Published: 27 Oct 2009 18:17:08 PST

Author: Liz Moyer

A report on Tuesday says he's making a run at his former company. Nonsense, he says.
 
Maurice "Hank" Greenberg didn't get the memo about how he's supposed to retreat to a secret lair and just ... retire ... already, but that doesn't mean he's trying to kill American International Group.

In fact, the 84-year-old insurance executive said in a statement Tuesday issued by his firm C.V. Starr that if the government had listened to him, AIG ( AIG - news - people ) might not be in the mess it's in now, facing further exodus of the executive talent needed to stay and run the place so the taxpayers can recoup their $130 billion loan, er, investment.

The statement is in response to a front-page story in Tuesday's New York Times that depicts the former AIG chief executive as poaching talent away to C.V. Starr to make a run at the global property and casualty insurance business that made AIG a global powerhouse.

AIG, under supervision by the government and now subject to strict executive compensation standards by the pay czar, isn't the fun workplace it used to be, which is making a lot of employees jump ship. And it's not like C.V. Star is the only one benefiting--they only got 13 of them.

According to a Bloomberg story in August, 49 AIG managers have jumped ship to rivals, including Ace Ltd (incidentally, run by Greenberg's son Evan) and Zurich International, in the last year, despite a $1 billion fund set aside to try and retain them.

"Over the last year, we understand that a number of AIG's 100,000-plus employees have left AIG to join the company's direct competitors in the global property and casualty and life insurance businesses. Only 13 of those employees have joined C.V. Starr&Co., Inc., which was formed in 1950 and focuses on highly specialized insurance lines; far more, we believe, have joined other, larger companies," the C.V. Star statement said.

An AIG spokesman said the company wasn't commenting.

Greenberg has been at war with his once-beloved AIG since former New York Attorney General Eliot Spitzer drove him out in a 2005 accounting scandal. AIG was brought down by credit derivatives sold through its financial products division. The market bubble for these products occurred after Greenberg left the company and is largely the reason why Greenberg has escaped direct blame for the state of AIG. Indeed, Greenberg blames the downfall on mismanagement by his successors.

He did settle a civil securities violation charge related to the accounting scandal with the Securities and Exchange Commission during the summer, paying $15 million.

At the same time he fought AIG over $4 million worth of AIG stock and won. AIG had argued that he improperly cashed out the stock to finance new ventures to compete with AIG.

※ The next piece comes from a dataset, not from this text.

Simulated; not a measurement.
{"formula": "Ag2Cu2Cl7", "space_group": "P-1", "property": "electric field gradients and quadrupole couplings", "method": {"name": "r²SCAN+U+rVV10 (U = 3 eV on Cu)", "program": "dft", "known_error": "In our tests on 74 crystals, none a known magnet or with a U, 83 quadrupole couplings lay typically 10% from the measured ones, but small ones can be far off, and in four salts with nearly degenerate d orbitals Fe's Mössbauer splittings were mostly 1.6 to 3 times too large."}, "notes": ["The gradients are for atoms at rest. Vzz is the tensor's principal value of largest size. A coupling is the size of eQVzz/h, for the isotope's tabulated quadrupole moment Q (Stone, IAEA, INDC(NDS)-0833, 2021). A site's number counts its element's sites in the structure's order.", "The gradients are those of the magnetic state, whose order, uneven filling of the orbitals or slight distortion can give a site a gradient or an asymmetry that the structure's symmetry forbids. Where it makes a site's atoms differ, the largest is given. An NQR line leaves out the hyperfine field of that order, which would split it.", "The remaining notes are on the crystal's structure and ground state.", "In our tests on five chlorides and bromides, the gap in r²SCAN with a U was up to 1.5 eV too narrow.", "r²SCAN+U+rVV10 can choose the wrong magnetic order, or give one to a crystal that really has none.", "Where Cu is beyond divalent, the gap and the moments can be false: r²SCAN with a U gave both to LaCuO₃, whose films are paramagnetic metals (Wang et al., arXiv:2504.07369, 2025)."], "caution": "Some of these results are doubtful; see the notes after them.", "structure": {"cell": {"a": 6.347, "b": 6.673, "c": 6.892, "alpha": 65.76, "beta": 89.07, "gamma": 86.5}, "sites": [["Ag", "2i", 0.4909, 0.3057, 0.2949], ["Cu", "2i", 0.1306, 0.2847, 0.7166], ["Cl", "1a", 0, 0, 0], ["Cl", "2i", 0.2371, 0.5763, 0.4148], ["Cl", "2i", 0.2551, 0.4347, 0.9347], ["Cl", "2i", 0.2558, 0.0484, 0.5669]], "relaxed_in": "r²SCAN+U+rVV10 (U = 3 eV on Cu)", "starting_structure": "a calculated one from the Alexandria database"}, "values": {"sites": {"Ag": {"Vzz_1e21_V_per_m2": -1.81, "asymmetry": 0.49}, "Cu": {"Vzz_1e21_V_per_m2": 15.5, "asymmetry": 0.75, "Vzz_axis": "towards a neighbouring Cl", "isotope": "63Cu", "quadrupole_coupling_size_MHz": 82.2, "highest_NQR_line_MHz": 44.8}, "Cl1": {"Vzz_1e21_V_per_m2": 25.8, "asymmetry": 0.04, "isotope": "35Cl", "quadrupole_coupling_size_MHz": 51.1, "highest_NQR_line_MHz": 25.5}, "Cl2": {"Vzz_1e21_V_per_m2": -7.0, "asymmetry": 0.86, "isotope": "35Cl", "quadrupole_coupling_size_MHz": 13.8, "highest_NQR_line_MHz": 7.71}, "Cl3": {"Vzz_1e21_V_per_m2": -12.3, "asymmetry": 0.58, "isotope": "35Cl", "quadrupole_coupling_size_MHz": 24.3, "highest_NQR_line_MHz": 12.8}, "Cl4": {"Vzz_1e21_V_per_m2": -12.6, "asymmetry": 0.3, "isotope": "35Cl", "quadrupole_coupling_size_MHz": 24.9, "highest_NQR_line_MHz": 12.6}}}, "ground_state": {"method": "r²SCAN+U+rVV10", "program": "dft", "energy_above_hull_meV_per_atom": 102, "magnetic_order": "antiferromagnetic"}, "notes_on_the_results": {"notes": ["By Löwdin's projections, Cu's d orbitals hold 9.47 electrons, and dxy + dx²−y² − (dxz + dyz)/2 − dz² is +0.42, with z along the axis of Vzz. These counts move charge from anions to cations, so they compare only between sites with like neighbours, and to about 0.03 electron. A positive imbalance makes Vzz more positive, but uneven p orbitals, which aren't counted, often outweigh it.", "Where the asymmetry is near 1, Vzz's sign and axis say little.", "The remaining notes are on the crystal's structure and ground state.", "The crystal's relaxation began in space group C2/m with 11 atoms in the primitive cell, and didn't keep that symmetry.", "The electrons with a U may settle in several states, and this is the lowest that a search found in this cell."]}, "run_times": {"this_property": ["r²SCAN+U+rVV10 single point with electric field gradients (22 atoms, 192 k-points, spin-polarised): 1.9 min on 16 vCPUs (AMD EPYC).", "r²SCAN+U+rVV10 single point (22 atoms, 192 k-points, spin-polarised): 5.0 min on 16 vCPUs (Intel Xeon).", "Together these used 1.9 vCPU-hours."]}}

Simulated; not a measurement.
{"formula": "VPt3", "space_group": "I4/mmm", "property": "the formation energy and the cohesive energy", "method": {"name": "the RPA on formation and cohesion, starting from the crystal as relaxed in r²SCAN", "program": "VASP 6.6.1", "as_run": ["VASP calculated the energy by the RPA, with exact exchange, on r²SCAN's orbitals, for the structure that r²SCAN relaxed, and moved no atom."], "by_quantity": ["formation energy: RPA"], "in_general": "Exact exchange plus correlation in the random-phase approximation (RPA), on r²SCAN's orbitals, for the relaxed crystal, its elements and most free atoms, without vibrations. It takes metals and magnets. In our tests it missed 41 measured formation enthalpies by 0.05 eV per atom on average, and r²SCAN by 0.07. Twelve light insulators' cohesive energies were 0.1 to 0.4 eV per atom below the measurements in Goldzak et al. (2022). VASP gives the exchange and correlation energies. In a second check, our DFT code repeats them for the crystal and most elements, but no free atom. Our own scripts combine and extrapolate runs with several cutoffs, k-meshes, boxes and frozen cores.", "caveats": ["In our two tests on magnetic alloys the RPA was no surer than r²SCAN: both came within 0.02 eV per atom of CoPt's measured formation enthalpy, and bound FePt about 0.1 too strongly.", "The error is judged from the changes with the k-mesh and from tests against a second program. It leaves out the RPA's own error.", "The RPA's orbitals, r²SCAN's and not PBEsol's, were chosen here partly because they matched measured energies and volumes slightly better, in tests that may have included this crystal."]}, "notes": ["VASP calculated the energy by the RPA, with exact exchange, on r²SCAN's orbitals, for the structure that r²SCAN relaxed, and moved no atom.", "In our two tests on magnetic alloys the RPA was no surer than r²SCAN: both came within 0.02 eV per atom of CoPt's measured formation enthalpy, and bound FePt about 0.1 too strongly.", "The error is judged from the changes with the k-mesh and from tests against a second program. It leaves out the RPA's own error. The calculations went as far as 48 k-points for VPt₃."], "values": {"formation_energy_by_the_RPA_in_eV_per_atom": -0.5, "cohesive_energy_by_the_RPA_in_eV_per_atom": null}, "structure": {"cell": {"a": 3.861, "c": 7.91}, "sites": [["V", "2a", 0, 0, 0], ["Pt", "2b", 0, 0, 0.5], ["Pt", "4d", 0, 0.5, 0.25]], "relaxed_in": "r²SCAN", "starting_structure": "a measured one from the Crystallography Open Database"}, "notes_on_the_results": {"notes": ["Formation energy by the RPA: −0.50 ± 0.04 eV per atom, from bcc V (space group Im-3m) and fcc Pt (space group Fm-3m), whose energies were found beforehand. Solid V and Pt are as r²SCAN+rVV10 relaxed them.", "r²SCAN itself gives a formation energy of −0.519 eV per atom.", "There is no cohesive energy by the RPA, since this set-up has no energy for a free atom of V. r²SCAN itself gives a cohesive energy of 5.95 eV per atom.", "VPt₃ was run with spin, in the magnetic order that it was relaxed in, and r²SCAN's orbitals give it up to 1.3 μB on an atom."], "on_the_method": {"uncertainty_of_the_calculation": {"formation energy": "0.04 eV per atom"}}}, "run_times": {"this_calculation": ["Choice of k-meshes: 1 s on 4 vCPUs (Intel Xeon).", "VASP, r²SCAN ground state, 2 runs (8 atoms, spin-polarised): 45 s (2×2×2 k-mesh) and 33 min (12×12×12 k-mesh) on 16 vCPUs.", "VASP, RPA@r²SCAN total energy with its ground state (8 atoms, 2×2×2 k-mesh, 460 eV cutoff, all bands, 307 eV response cutoff, spin-polarised): 74 min on 32 vCPUs (AMD EPYC).", "VASP, RPA@r²SCAN total energy at reduced cutoffs with its ground state (8 atoms, 2×2×2 k-mesh, 380 eV cutoff, bands to 220 eV, 150 eV response cutoff, spin-polarised): 10 min on 16 vCPUs (AMD EPYC).", "VASP, RPA@r²SCAN total energy at reduced cutoffs with its ground state, 2 runs (8 atoms, 380 eV cutoff, bands to 220 eV, 150 eV response cutoff, spin-polarised): 25 min (3×3×3 k-mesh) and 41 min (48 k-points) on 32 vCPUs (AMD EPYC).", "Together these used 87 vCPU-hours."]}}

Greenberg has spent the last year trying to browbeat the government into listening to his ideas about how to rescue AIG. A plan to repay the taxpayer bailout funds by selling key assets isn't going to work in the current economy, he says. More shocking was the $50 billion cash paid to derivatives counterparties to make them whole, including big banks like Goldman Sachs ( GS - news - people ), Greenberg contends.

Instead the government should rely on guarantees, long-term government funded debt and third-party capital (like maybe those credit derivatives counterparties, or even, [clears throat], him?) to bring AIG out of its crisis.

"The reason that employees are leaving AIG has less to do with these other companies, and more to do with the current approach to AIG, which is unlikely to result in the repayment of the American taxpayer," Greenberg said Tuesday.